Kid Cudi went public with his mental health issues and helped others get comfortable talking about their own.
Kid Cudi's depressive, emotional artistry has long pinned him as hip-hop's emo rapper, but in October, that characterization got too real. Cudder revealed he's been "living a lie" and has been battling "depression" and "suicidal urges" in a confessional Facebook post. It was a rare moment of vulnerability for a rap icon to allow his fans a glimpse at his personal struggles.
Yet his decision to take responsibility for his mental health and check himself into rehab started a productive conversation about celebrity mental health and prompted others to come forward to discuss their own issues.
De La Soul and A Tribe Called Quest reasserted the power of Native Tongues.
Two of the greatest names in Golden Age hip-hop, De La Soul and A Tribe Called Quest, two of the bands in the once dominant Native Tongues posse, both came out of long hiatuses to drop albums this year. De La dropped their crowdfunded and the Anonymous Nobody..., followed by A Tribe Called Quest's We Got It from Here... Thank You 4 Your Service, the group's final release following the death one of their founding members, Phife Dawg. Both contained levels of old-level wisdom that helped remind listeners just how broad-minded and instructive hip-hop can be.

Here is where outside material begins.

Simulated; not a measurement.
{"formula": "ScZrInAl", "space_group": "P4mm", "property": "magnetic moments under pressure", "method": {"name": "r²SCAN, from cells of slightly less and more volume with the shape and atoms relaxed, at 0 K", "program": "dft", "known_error": "In our tests of r²SCAN on three strongly magnetic metals, the net moment's fall with pressure was within 12% of the measured one in two of them, but three times too small in YFe₂, and in 29 crystals whose d ln m/d ln V was 1 or more, another meta-GGA found no magnetic order in half, and typically differed by a factor of two in the rest."}, "notes": ["The remaining notes are on the crystal's structure and ground state.", "r²SCAN can give a metal moments that are too large, or that the real one lacks, and can choose the wrong order."], "caution": "The crystal's structure or ground state is in some doubt; see the notes after the results.", "structure": {"cell": {"a": 3.073, "c": 8.749}, "sites": [["Sc", "1a", 0, 0, 0], ["Zr", "1a", 0, 0, 0.4671], ["In", "1b", 0.5, 0.5, 0.7344], ["Al", "1b", 0.5, 0.5, 0.2347]], "relaxed_in": "r²SCAN", "starting_structure": "a calculated one from the Alexandria database"}, "values": {"log_moment_slope_with_log_volume": 2.71, "hydrostatic_bulk_modulus_GPa": 88.2}, "ground_state": {"method": "r²SCAN", "program": "dft", "energy_above_hull_meV_per_atom": 67, "magnetic_order": "ferromagnetic", "kind_of_order_is_decided_in_this_method": false}, "notes_on_the_results": {"notes": ["With 2% less and more volume (steps of 0.02 in ln V), and the shape and atoms relaxed, in the same magnetic order, the pressure changes by +1.84 and −1.69 GPa, which is a bulk modulus of 88.2 GPa. Each 1% of volume changes a by 0.36% and c by 0.27%.", "The integral of the spin density's size, which is 0.14 μB per atom, changes by −5.39% when squeezed and by +5.45% when stretched, so d ln m/d ln V is 2.71. The net moment changes by −0.031 and +0.031 μB per formula unit.", "The remaining notes are on the crystal's structure and ground state.", "The magnetic order is undecided, since the lowest states are too close to rank with confidence."]}, "run_times": {"this_property": ["r²SCAN relaxation in a fixed cell, 5 runs (4 atoms, 2,560 k-points, spin-polarised): from 18 s (2 steps) to 29 s (4 steps) on 16 vCPUs, summing to 2.0 min."]}}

Childish Gambino became a soul icon.
Donald Glover's Childish Gambino project has long been relegated to a sideshow in hip-hop. He styled himself a parody of rap stardom rather than an emcee aiming to be the genre's next lyrical threat. On Awake, My Love! the artist pulled a deft 180, turning away from the punchline-heavy hip-hop of his past to dive headlong into '70s gospel and funk.
Its songs, discussing the responsibilities of fatherhood and the inherent terror and violence that often follows black lives, listened like a deft emotional reframing of the year's political tumult, and the sign of a very new era in the artist's musical life. Childish Gambino is a child no more.